IN THE UNITED STATES COURT OF APPEALS
FOR THE FIFTH CIRCUIT
United States Court of Appeals
Fifth Circuit
No. 06-10826 F I L E D
Summary Calendar September 26, 2007
Charles R. Fulbruge III
UNITED STATES OF AMERICA Clerk
Plaintiff-Appellee
v.
ROBERTO LOPEZ-MORENO
Defendant-Appellant
Appeal from the United States District Court
for the Northern District of Texas
USDC No. 3:04-CR-249-ALL
Before JOLLY, DENNIS, and PRADO, Circuit Judges.
PER CURIAM:*
Roberto Lopez-Moreno (Lopez) pleaded guilty to illegal reentry into the
United States following removal subsequent to a conviction for an aggravated
felony. This court vacated his sentence and remanded for resentencing in
accordance with United States v. Booker, 543 U.S. 220 (2005). He now appeals
the sentence imposed on remand.
For the first time in this, his second appeal, Lopez argues that the district
court plainly erred by applying a 16-level enhancement for his being removed
*
Pursuant to 5TH CIR. R. 47.5, the court has determined that this opinion should not
be published and is not precedent except under the limited circumstances set forth in 5TH CIR.
R. 47.5.4.
No. 06-10826
following a conviction for a crime of violence pursuant to U.S.S.G.

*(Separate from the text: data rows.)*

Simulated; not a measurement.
{"formula": "Ni(C2H8N2)(C2O4)", "space_group": "C2/m", "property": "magnetic ordering temperature, exchange couplings and magnons", "method": {"name": "r²SCAN+rVV10 fit to collinear orders' energies, with a classical Monte Carlo", "program": "The DFT code and UppASD 6.0.2", "known_error": "On insulators in our tests, it came within a quarter of the measured ordering temperature for 8 of 17, and was mostly too high."}, "notes": ["The couplings are from the energies of collinear orders, with the relaxed crystal held. 10 runs were made, in cells of up to 38 atoms. The k-meshes have 30 to 36 points.", "They are fitted to E = −Σ J e·e over pairs of unit vectors, so a positive J favours parallel spins. There are 5 couplings, out to 7.6 Å, which take in those of longer bonds. They have as many terms as there are energies, so nothing tests the fit.", "The Curie–Weiss temperature is much rougher than an ordering temperature, and can have the wrong sign where couplings compete.", "A coupling's neighbours are the number of such pairs that an atom of its first site has, on average.", "With the same couplings, quantum spins S would have mean-field and Curie–Weiss temperatures (S + 1)/S times as large as these classical ones.", "For Cr, Mn, Fe and Ni, r²SCAN's couplings are about 1.2 to 2.2 times too strong (judging by Alaei et al., arXiv:2504.15764). Classical spins order too low, which partly hides that in the temperature.", "The remaining notes are on the crystal's structure and ground state.", "Without a U, the gap in r²SCAN+rVV10 of a compound with moments on an open d shell can be several times too narrow.", "r²SCAN+rVV10 can choose the wrong magnetic order, or give one to a crystal that really has none."], "caution": "Some of these results are doubtful; see the notes after them.", "values": {"neel_temperature_K": null, "mean_field_temperature_K": 66, "curie_weiss_temperature_K": -67, "model_keeps_the_order": true, "magnon_bandwidth_meV": 17, "fastest_magnon_speed_km_per_s": 13, "mean_spins_with_what_they_induce_μB": {"Ni": 2.0}, "chief_couplings": [{"pair": "Ni–Ni", "distance_Å": 5.37, "neighbours": 2, "spins": "opposed", "J_meV": -7.8}, {"pair": "Ni–Ni", "distance_Å": 5.57, "neighbours": 4, "spins": "half opposed", "J_meV": -0.08}, {"pair": "Ni–Ni", "distance_Å": 6.82, "neighbours": 4, "spins": "half opposed", "J_meV": -0.01}, {"pair": "Ni–Ni", "distance_Å": 7.52, "neighbours": 2, "spins": "opposed", "J_meV": -0.7}, {"pair": "Ni–Ni", "distance_Å": 7.65, "neighbours": 2, "spins": "parallel", "J_meV": -0.02}]}, "structure": {"cell": {"a": 7.516, "b": 8.234, "c": 5.368, "beta": 109.41}, "sites": [["N", "4i", 0.2968, 0, 0.1369], ["H", "8j", 0.1505, 0.3921, 0.1845], ["H", "8j", 0.1588, 0.4002, 0.746], ["Ni", "2a", 0, 0, 0], ["C", "4h", 0, 0.094, 0.5], ["C", "4i", 0.3931, 0, 0.9384], ["O", "8j", 0.0047, 0.1637, 0.2942]], "relaxed_in": "r²SCAN+rVV10", "starting_structure": "a measured one from the Crystallography Open Database"}, "ground_state": {"method": "r²SCAN+rVV10", "program": "dft", "energy_above_hull_meV_per_atom": 88, "magnetic_order": "antiferromagnetic"}, "notes_on_the_results": {"notes": ["All of one atom's couplings add up to: Ni +17.0 meV. In such a sum each counts as positive where it favours this order. In the model, parallel spins lie 17 meV per spin above this order, with the structure held.", "This order isn't quite stable in the model, but cooling it in UppASD finds nothing that is lower by a thousandth of its energy.", "In a classical Monte Carlo (UppASD) it orders at 16 K, against 66 K in mean field. In two directions or three the order has next to no stiffness against a slow twist, since its couplings are weak there, or cancel. The Monte Carlo's figure then rests on what little holds the order together, and on the shape of the sample that was simulated, so it isn't given as a value. Whether and where the real crystal orders would also depend on quantum fluctuations and on the anisotropy, which is left out.", "The magnons are from linear spin-wave theory without anisotropy. The long waves' speed in the slowest direction couldn't be settled."]}, "run_times": {"this_property": ["r²SCAN+rVV10 single point, 10 runs (38 atoms, spin-polarised): from 7 s (36 k-points) to 14 s (32 k-points) on 16 vCPUs (AMD EPYC), summing to 98 s.", "UppASD, classical Heisenberg Monte Carlo temperature scan with the model's ground state and spin waves (2 spins and 14 couplings per cell, supercells of some thousands of spins): 28 s on 16 vCPUs (AMD EPYC).", "Together these used 34 vCPU-minutes."]}}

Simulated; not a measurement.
{"formula": "ScMgPt4Ga2", "space_group": "P4/mmm", "property": "orbital make-up of the electronic states", "method": {"name": "r²SCAN, with Löwdin's projections of the states", "program": "our DFT code", "known_error": "In our tests on 61 crystals, our DFT code and VASP agreed within 0.05 eV on a centre and 1 point on a share nine times in ten, but another choice of orbitals often changes a share by 10 to 60% of itself, and typically moves a centre by 0.1 eV, or by 0.3 for an early metal's d and 0.7 for a metal's p."}, "notes": ["Our DFT code projects the states on free atoms' orbitals, made orthogonal by Löwdin's method, and our own script averages over energy, so counts and shares are approximate.", "A shell's centre is the mean energy of the middle 80% of its filled states, over all its element's atoms, and its marks are the means around their 10% and 90% points. Its count includes its share of the bonds, so a formally empty shell has one too.", "Energies are from the Fermi level, and states are counted down to −12 eV, or −17 for Sc 3d, Ga 4s and Ga 4p. A shell may have gaps between its marks, so its centre is a mean and needn't be a level. Weight in a distant band can pull a mark far out, and the centre too.", "Densities of states are of both spins, and are converged to about 5%, except beside narrow peaks and in dips. Those at the Fermi level are averaged over about 0.1 eV, so beside a steep edge they take in its tail.", "The rest of the states lies in shells that aren't named, such as most elements' outer s, or in no orbital, as between the atoms. Most metals' empty p shells aren't projected on, so their neighbours' counts and shares take in part of that weight.", "The d shell of Sc is wide enough to take in part of the neighbours' states, so its weight in the filled states and at the Fermi level can be too high.", "These states are calculated without spin–orbit coupling, which would split Pt 5d."], "caution": "The crystal's structure or ground state is in some doubt; see the notes after the results.", "values": {"filled_shells": {"Sc 3d": {"electrons_per_atom": 1.9, "centre_eV": -3.32, "lower_mark_eV": -6.5, "upper_mark_eV": -0.5}, "Pt 5d": {"electrons_per_atom": 9.1, "centre_eV": -3.75, "lower_mark_eV": -5.6, "upper_mark_eV": -2.0}, "Ga 4s": {"electrons_per_atom": 1.3, "centre_eV": -7.46, "lower_mark_eV": -9.6, "upper_mark_eV": -1.7}, "Ga 4p": {"electrons_per_atom": 2.5, "centre_eV": -4.27, "lower_mark_eV": -7.0, "upper_mark_eV": -0.8}}, "states_at_the_fermi_level_per_eV_per_atom": 0.28, "mean_states_per_eV_per_atom_in_ranges_from_the_fermi_level": {"−1.5 to 0 eV": 0.36, "−0.3 to 0 eV": 0.3, "0 to 0.3 eV": 0.27, "0 to 1.5 eV": 0.36}, "shares_at_the_fermi_level_percent": {"Pt 5d": 33, "Ga 4p": 28, "Sc 3d": 16, "Ga 4s": 6, "the rest": 16}, "states_at_the_fermi_level_per_eV_per_atom_of_its_element": {"Sc 3d": 0.36, "Pt 5d": 0.18, "Ga 4s": 0.071, "Ga 4p": 0.31}}, "structure": {"cell": {"a": 4.654, "c": 5.75}, "sites": [["Sc", "1a", 0, 0, 0], ["Mg", "1d", 0.5, 0.5, 0.5], ["Pt", "4i", 0, 0.5, 0.2541], ["Ga", "1b", 0, 0, 0.5], ["Ga", "1c", 0.5, 0.5, 0]], "relaxed_in": "r²SCAN", "starting_structure": "a calculated one from the Open Quantum Materials Database"}, "ground_state": {"method": "r²SCAN", "program": "our DFT code", "energy_above_hull_meV_per_atom": 74, "magnetic_order": "none"}, "notes_on_the_results": {"notes": ["Within 1.5 eV of the Fermi level the density of states, per eV and atom and averaged over about 0.1 eV, is highest (0.56) at +0.75 eV. Within 1.5 eV of the Fermi level it is lowest (0.27) at +0.15 eV.", "The remaining notes are on the crystal's structure and ground state.", "Started from a learned potential's guess instead, DFT relaxes the crystal into another form, with space group P4/mmm and 15.40 Å³ per atom, which is 3 meV per atom lower."]}, "run_times": {"this_property": ["Our DFT code, r²SCAN single point with density of states (8 atoms, 384 k-points, 2,352-point k-mesh for the density of states): 13 s on 16 vCPUs (AMD EPYC)."]}}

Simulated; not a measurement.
{"formula": "FeSbSe", "space_group": "P2_1/c", "property": "point defect", "of": {"defect": "O on Se's site"}, "method": {"name": "HSE06 supercell at one k-point, with the atoms held where r²SCAN left them after a search in PBEsol, and corrected for its size", "program": "VASP 6.6.1, with our DFT code for the band gap and the permittivities, and pydefect 0.10.1 for the correction", "known_error": "This sort of defect wasn't checked systematically, but donors' levels deeper than 0.1 eV were 0.3 eV from measured ones on average, and anion vacancies' 0.5 eV."}, "notes": ["Charges from +2 to −2 were calculated, in a supercell of 72 atoms whose images lie 11.5 Å apart. There, at one mean-value k-point, away from Γ, VASP relaxed 18 defect structures with PBEsol, and then, with r²SCAN, the best at each charge that the defect held. A relaxation stops, often at its first step in the second functional, once it is predicted to gain under 4 meV more in the first or 8 meV in the second, and that gain is counted. One that runs out of steps may have up to 50 meV left. The size correction (after Kumagai and Oba) uses a static permittivity of 34 to 36 by axis.", "VASP then ran HSE06 on four of the defect's structures and on the perfect cell, with the atoms held. Those are the states that were stable in r²SCAN or might become so, and the hybrid hasn't tested any other charge. The valence-band top is the perfect cell's highest level, moved by r²SCAN's step from its k-point to the true top, and the gap of 1.2 eV is HSE06's by our DFT code. These values leave out spin–orbit coupling, which hardly changes the ground state's gap.", "An electron that might trap itself beside it wasn't sought."], "caution": "Some of these results are doubtful; see the notes after them.", "values": {"stable_charges": null, "transition_levels": null}, "structure": {"cell": {"a": 6.205, "b": 6.099, "c": 6.211, "beta": 113.35}, "sites": [["Fe", "4e", 0.2096, 0.0089, 0.202], ["Sb", "4e", 0.3569, 0.638, 0.1248], ["Se", "4e", 0.1461, 0.1376, 0.8278]], "relaxed_in": "r²SCAN", "starting_structure": "a calculated one from the Materials Project"}, "ground_state": {"method": "r²SCAN", "program": "our DFT code", "energy_above_hull_meV_per_atom": 137, "magnetic_order": "none"}, "notes_on_the_results": {"notes": ["Its levels in HSE06 aren't settled, since not every run finished soundly.", "Counting from the valence-band top, the study from r²SCAN's energies, in the same gap, has (+2/+1) at 0.64 eV; (+1/−1) unsettled at 0.97 eV. Not all of that study's levels are settled.", "These further numbers aren't settled. By HSE06's own states, at +2 and 0, the charge is +2 throughout the gap.", "The remaining notes are on the crystal's structure and ground state.", "Without spin–orbit coupling, a narrow gap in r²SCAN of a compound of Sb, Te, Hg or Tl can be too wide as well as too narrow."]}, "run_times": {"this_property": ["Our DFT code, r²SCAN single point (12 atoms, 48 k-points): 12 s on 4 vCPUs (AMD EPYC).", "Our DFT code, HSE06 single point with band energies (12 atoms, 72 k-points, bands at 8 k-points): 4.6 min on 16 vCPUs (AMD EPYC).", "Our DFT code, HSE06 single point (12 atoms, 72 k-points): 1.9 min on 16 vCPUs (AMD EPYC).", "Our DFT code, r²SCAN single point with band energies (12 atoms, 96 k-points, bands at 4 k-points): 15 s on 4 vCPUs (AMD EPYC).", "Our DFT code, r²SCAN DFPT Γ-point phonons, permittivity and Born charges with their ground state (12 atoms, 180 k-points, further k-points of its own for the field's response): 4.6 min on 16 vCPUs (Intel Xeon).", "pydefect, finite-size charge corrections, 21 runs: 2 s each on 4 vCPUs, summing to 42 s.", "Its runs, timed or not, include those on the perfect crystal, and the semilocal search for the defect's structures."]}}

§ 2L1.2(b)(1)(A)(ii). He asserts that his prior Texas conviction for aggravated
assault was not a conviction for a crime of violence.
Because Lopez could have raised this issue in his original appeal but did
not, consideration of this issue is barred by the mandate rule. See United States
v. Lee, 358 F.3d 315, 321 (5th Cir. 2004). While he acknowledges the mandate
rule, Lopez argues that this issue falls under the manifest injustice exception to
that rule. Lopez’s prior conviction, however, was a conviction under TEX. PENAL
CODE ANN. § 22.02(a)(2), and convictions under that statute are convictions for
a crime of violence under § 2L1.2(b)(1)(A)(ii). See United States v. Guillen-
Alvarez, 489 F.3d 197, 199-201 (5th Cir. 2007). Accordingly, the manifest
injustice exception does not apply, and consideration of this issue is barred by
the mandate rule. See United States v. Matthews, 312 F.3d 652, 657 (5th Cir.
2002).
Lopez argues that the sentence imposed on remand was unreasonable.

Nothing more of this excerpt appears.